From my point of view, the true two stars of this film are Viola Davis and Octavia Spencer, who portray two black maids working hard in various homes in Jackson, Miss., in that turbulent period in the South where racism was ingrained into that society. Davis’ Aibileen and Spencer’s Minny work for minor wages, suffer discrimination daily, but both attempt to keep their dignity day after day. Emma Stone plays Eugenia (or “Skeeter”), a young white woman who has recently moved back home to her family’s plantation after graduating from college. Unlike her friends, Skeeter is single, has a degree, and wants to begin a career as a writer. Her first job is as a “homemaker hints” columnist in the local paper. As she doesn’t know much about housekeeper cleaning tips, Skeeter asks Aibileen (the maid to her good friend Elizabeth, for her help in answering domestic questions. Skeeter becomes uncomfortable with the attitude her friends have towards their “help,” especially Hilly Holbrook (played villainously by Bryce Dallas Howard.) Amid the discrimination based on color, Skeeter is one of the enlightened few who believe otherwise, and she decides to write a book based on the lives of the maids.

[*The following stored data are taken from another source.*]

Computed values

compound	space group	system	method	computed VBM–CBM gap [eV]	experimental value
In4Se3S	P3m1	-	HSE06@PBE	1.00	-
CoNiGe2	Pmc21	uniaxially strained by +1% along [010]	DFT (LDA)	0.00	-
scandium aluminate	R3c	-	B3LYP	6.89	-
AgCrZrSe4	P2/m	-	HSEsol	0.59	-
LiCuI2	P4/mmm	-	rSCAN	0.00	-
MoNi	P4/mmm	+0.8% biaxial strain parallel to (001)	DFT (LDA)	0.00	-
gallium selenide	-	sheet, under an in-plane biaxial strain of -1.2%	DFT-PBE	2.09	-
SnSiO4	P2	under 3 GPa	HSE06@PBE	4.04	-
AuO2	P42/mnm	-	PBE+D3(BJ)	0.00	-
In4TeSeS2	-	sheet	BLYP	0.97	-
WC-type niobium nitride	-	-1.5% biaxial strain parallel to (0001)	LAK	0.00	unstrained NbN (δ, cubic, Fm-3m): band gap 0 eV (a metal, no gap)
Cd2SeTe	P-4m2	-1.6% biaxial strain parallel to (001)	HSE06@PBE	1.18	-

Simulation summary

DFT-r2SCAN run on GaCo6Mn5 (space group Cmmm, No. 65) finished: shear modulus = 121 GPa, Young's modulus = 303 GPa
DFT-r2SCAN run on KIO2F2 (space group Pca21, No. 29) finished: bulk modulus = 23 GPa
r2SCAN+U run on VCu3O6 (space group Cmc21, No. 36) finished: calculated least direct gap = 1.32 eV
DFT-r2SCAN run on Ca3AsN (space group Pnma) finished: density = 3.26 g/cm³, energy above competing phases = -132 meV/atom, cohesive energy = 4.08 eV/atom
DFT-HSE06 run on Cr5Ba5O14 (space group P-3m1, No. 164) finished: largest atomic moment = 2.38 μB, magnetisation = 0.00 T, lead of parallel spins over the best other order = -71 meV per magnetic atom [observed: ordered moment = 0.9 μB (5-layer polytype, for Cr, 5 K, neutron powder diffraction)]
diffusion Monte Carlo on cohesion (with LDA's fixed nodes, against r2SCAN) run on LiSiB (space group P63mc, No. 186) finished: correction by diffusion Monte Carlo to the cohesive energy = -0.08 eV per atom
DFT-r2SCAN run on chalcopyrite SnBeAs2 (space group I-42d, No. 122), (111) face (remark: may be polar) finished: surface energy = 0.9 J/m²
DFT-r2SCAN run on Ir2O5 (space group C2/c, No. 15) finished: net moment = 0.0 μB per atom
DFT-r2SCAN run on Cu4Lu4Rb2S9 (space group C2/m, No. 12), (101) face finished: surface energy = 0.6 J/m²
diffusion Monte Carlo on cohesion (with LDA's fixed nodes, against r2SCAN+rVV10) run on SiAsSe (space group C2/m, No. 12) finished: correction by diffusion Monte Carlo to the cohesive energy = -0.15 eV per atom
diffusion Monte Carlo on cohesion (with LDA's fixed nodes) run on tetragonal SrC2 finished: cohesive energy by diffusion Monte Carlo = 5.79 eV per atom
r2SCAN+rVV10 run on MgRbBr3 (space group P63/mmc, No. 194), (20-21) face finished: surface energy = 0.2 J/m²
diffusion Monte Carlo on cohesion (with LDA's fixed nodes, against r2SCAN) run on Cs2B6H6 (space group Fm-3m, No. 225) finished: correction by diffusion Monte Carlo to the cohesive energy = -0.04 eV per atom
DFT-r2SCAN run on Ti6PtSb (space group Pm-3), (210) surface finished: surface energy = 2.0 J/m²
DFT-r2SCAN run on Dy3CrS6 (space group Pnnm) (remark: 4f moments left out; the magnetic order is undecided) finished: largest atomic moment = 2.78 μB, magnetisation = 0.18 T, lead of parallel spins over the best other order = 0.0 meV per magnetic atom
DFT-r2SCAN run on Ni17Zr2 (space group P63/mmc, No. 194) finished: energy of formation = -0.2 eV per atom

I thought there were interesting performances from Viola Davis and Octavia Spencer. However, I thought the other characters were a little…. hammy? Or maybe caricatured? I can’t particularly put my finger on it, but the way that the other characters were written made them appear a little exaggerated to fulfill a particular role — Bryce Dallas Howard as the villain, Sissy Spacek as the villain’s mother, Emma Stone as the one white woman who wasn’t discriminatory. In case my dear wife reads this, I again state that I didn’t roll eyes during the movie, but I did squint plenty of times, because I didn’t quite find the motivations as realistic at time. Still, it was entertaining to watch, so hey, isn’t that the point?
Otherwise, the film on blu-ray looks great — the transfer from film is very clear, and I thought the colors popped, but never overpowered, and black colors looked very inky. While the disc has DTS-HD MA 5.1, this isn’t an action flick. You’ll mostly notice a clear sound, some atmospherics like birds, but this is a dialogue-heavy film.